The paper [Schütte + Simpson] deals with the following one-dimensional case of Friedman's extension (see in [Simpson 1]) of Kruskal's theorem ([Kruskal]). Given a natural number n, let Sn+1 be the set of all finite sequences of natural numbers <n + 1. If s1 = (a0,…,ak) ∈Sn+1 and s2 = (b0,…,bm) ∈Sn + 1, then a strictly monotone function f: {0,…, k} → {0,…, m} is called an embedding of s1 into s2 if the following two assertions are satisfied:
1) ai, = bf(i), for all i < k;
2) if f(i) < j < f(i + 1) then bj > bf(i+1), for all i < k, j < m.

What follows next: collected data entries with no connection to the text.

[HSE06 ΔSCF on r2SCAN+rVV10 geometries] bare amorphous InGaZnO4, O atom (in C6H15O3Si; bonded to C and Si, and to Zn of the surface) of reacted Si(OEt)4 (split into C6H15O3Si (on O and Zn) and C2H5O (on Zn)), coverage 0.86 per nm² (remark: its lab check passed, but had no case like this; one small patch, and a learned potential made the glass; other products may be lower): O 1s core-electron binding energy (CEBE) from the adsorbate-free substrate's vacuum level on a scale anchored to one measured line = 538.59 eV, O 1s core-level shift with respect to the substrate line = 2.54 eV
[HSE06] an adatom of Bi on free-standing monolayer InSe (remark: such values missed their lab check): donor level (0/+1) above Ev = 1.25 eV, donor level (0/+1) below Ec = 1.02 eV, Fermi-level position of the +1/0 charge-state transition, with the vacuum level as zero = -5.19 eV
Calculated properties

Task: estimate the rVV10 result for Ti-site Ta (Ta_Ti) in HfTiSi₄ (space group P2/c, #13) (on 1 of 4 sublattice sites).
Answer: density of electronic states g(E) within roughly 0.4 eV on either side of the Fermi level 0.290 states/eV per atom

Simulation summary

* Si(100)-(2×1):F with one F on each dimer atom, etch step (*Si)GeF3 + HF(g) → *SiH + GeF4(g) (HF breaking the last Ge-Si back bond; once the site has reacted with 2 F2; Ge in place of the reacting Si atom), 1.18 nm² slab cell: HSE06-D3(BJ)//r²SCAN+rVV10 (remark: not checked against measurements) adsorption energy before reaction (negative if bound) -0.29 eV, reaction energy (from the separated reactants to the separated products) 0.09 eV, reaction energy (from the separated reactants to the adsorbed products, before desorption) -0.32 eV, desorption energy of the gaseous product 0.41 eV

DFT results

BAlN2 (space group P-4m2) by LDA => CBM effective mass 0.42 mₑ
La3YO6 (space group P3m1, trigonal) by revPBE => CBM effective mass 1.74 mₑ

Then for every infinite sequence s1, s2,…,sk,… of elements of Sn + 1 there exist indices i < j and an embedding of si into Sj. That is, Sn+1 forms a well-quasi-ordering (wqo) with respect to embeddability. For each n, this statement W(Sn+1) is provable in the standard second order conservative extension of Peano arithmetic. On the other hand, the proof-theoretic strength of the statements W(Sn+1) grows so fast that this formal theory cannot prove the limit statement ∀nW(Sn+1). The appropriate first order -versions of these combinatory statements preserve their proof-theoretic strength, so that actually one can speak in terms of provability in Peano arithmetic. These are the main conclusions from [Schütte + Simpson].
We wish to extend this into the transfinite. That is, we take an arbitrary countable ordinal τ > 0 instead of n + 1 and try to obtain an analogous “strong” combinatory statement about finite sequences of ordinals < τ.